Think about the last time someone told you:
I’m so busy. It’s a good thing, though.
Today? Yesterday? Last week?
Maybe you were the one that uttered it to someone. Maybe your spouse. Maybe to your coworker or boss. Or if you’re the boss to your employee.
We almost wear it like a badge of honor. There is probably some truth to that. But it can also be a bad thing. In multiple ways.
Let’s focus on one of the possible bad things that result from staying busy all the time.
No Time For Reflection
Many successful people in history have taken time to reflect:
- Steve Jobs
- Arianna Huffington
- Ernest Hemingway
- Albert Einstein
- And many more
I think most of us do it without even realizing it, but staying busy all the time helps us avoid reflection. That busy time keeps tough questions and thoughts out of our minds.
Instead of taking time to think about that painful thing that happened we just fill the space with email or social media or writing or talking on the phone or meetings or whatever.
We even do the same thing with non-work items that we fill our schedules with. TV shows on Netflix, podcasts, after school events with the kids, drinks with friends, reading, etc.
It’s all great and stimulating and wonderful, but it never leaves time for the mind to be alone to ponder life and consider the tough questions and situations.
The Tough Questions
We all deal with tough things in life. It’s easy to think that we’re the only ones when we’re going through something. I think that can lead to some loneliness. It can lead to the tendency to kind of block things out with busy items on the to-do list.
An argument with our spouse. A bully hassling our kid. The lost sale last week that was four months in the making. Lack of sleep. Poor health. A bad habit.
Whatever it is it feels bad. It’s not an enjoyable thing to take the time to consider it. To think it through. Work it out. Figure out what we’re feeling, why we’re feeling it and then figure out a way to move forward.
That comes from putting emphasis on time alone with your thoughts.
How To Be Alone With Your Thoughts
It’s not difficult to be alone with your thoughts. There are plenty of ways to do it. I guess it is difficult because there is pain and discomfort that comes with it.
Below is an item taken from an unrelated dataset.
charge in r²SCAN's bands or a semimetal's gap on the k-mesh. They aren't statistical, and leave out the method's own error."}, "search": ["the learned potential PET-MAD, with D3's dispersion, relaxed 32 placings of 2 pairs of endings, and has a work of separation of 5.32 J/m² for this one", "RuSi ends, before relaxing and in one cell of its face, in Si, RuSi at 0.6 Å, Ru₂ at 1.4 Å, RuSi at 2.2 Å", "TaIr₃ ends, before relaxing and in one cell of its face, in Ir₂, TaIr at 1.4 Å, Ir₂ at 2.7 Å"], "other_endings": ["in the same DFT with TaIr₃ ending in TaIr, Ir₂ at 1.4 Å, TaIr at 2.7 Å, which ranks 0.24 J/m² behind: electron barrier 0.42 eV, hole barrier 0.28 eV, dipole −1.17 eV and work of separation 4.89 J/m², with a bare work function of 4.05 eV for TaIr₃ and Ir–Si nearest across (its joined cell's furthest atom, of Si, moved 1.73 Å; less sure, for charge in r²SCAN's own bands, states deep in a bare slab's gap and a rearranged joined cell)", "another pair of endings ties with the first, in this ranking or in the potential's alone, so its values could have come first"], "bonding": "shortest distance across 2.41 Å (Ir–Si, the film's atom first); contacts within 1.17 times their covalent radii and 0.7 Å of both atoms' shortest: Ir–Si 25.6 per nm² at 2.41–2.94 Å, Ir–Ru 24.0 per nm² at 2.56–3.13 Å, Ta–Si 3.2 per nm² at 2.60–2.89 Å, Ta–Ru 1.6 per nm² at 2.87 Å", "structure": {"cell_A": [[0.0, 6.648, 0.0], [-9.402, 0.0, 0.0], [0.0, 0.0, 50.4]], "symbols": "Si Ru Si Ru Ru Ru Si Si Si Ru Si Ru Ru Ru Si Si Si Ru Si Ru Ru Ru Si Si Si Ru Si Ru Ru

Many successful people are able to find ways to be alone with their thoughts:
- Sipping coffee on the proch
- Hunting and fishing
It really comes down to doing something that doesn’t require conscious thought. Not paying attention to anything. Just kind of getting lost in your mind where it’s just you and your issues.
That’s a scary place to be. And today we have so much that can fill our minds. The smartphone stuff. We sit in the waiting room somewhere and instead of getting lost staring at the wall we immediately grab our phones and fill the brain with stimulants.
So to be alone with your thoughts it takes finding the type of activity where you can be alone. Where you don’t need to think about what you’re doing physically. That allows you time to get into the uncomfortable place and sort through things.
You’re going to be uncomfortable when you do this. You’re going to want to get out of it. But practicing reflection forms resiliency, which is one of the traits that successful people have. They take the time to reflect on life. The good and the bad. And it’s not easy when you begin, but over time it becomes easier. There is no apparent ROI from it. You’re not making money when you’re reflecting in the direct measurement sense. But if you look at the big picture those moments of reflection could provide the most ROI of anything you do in life.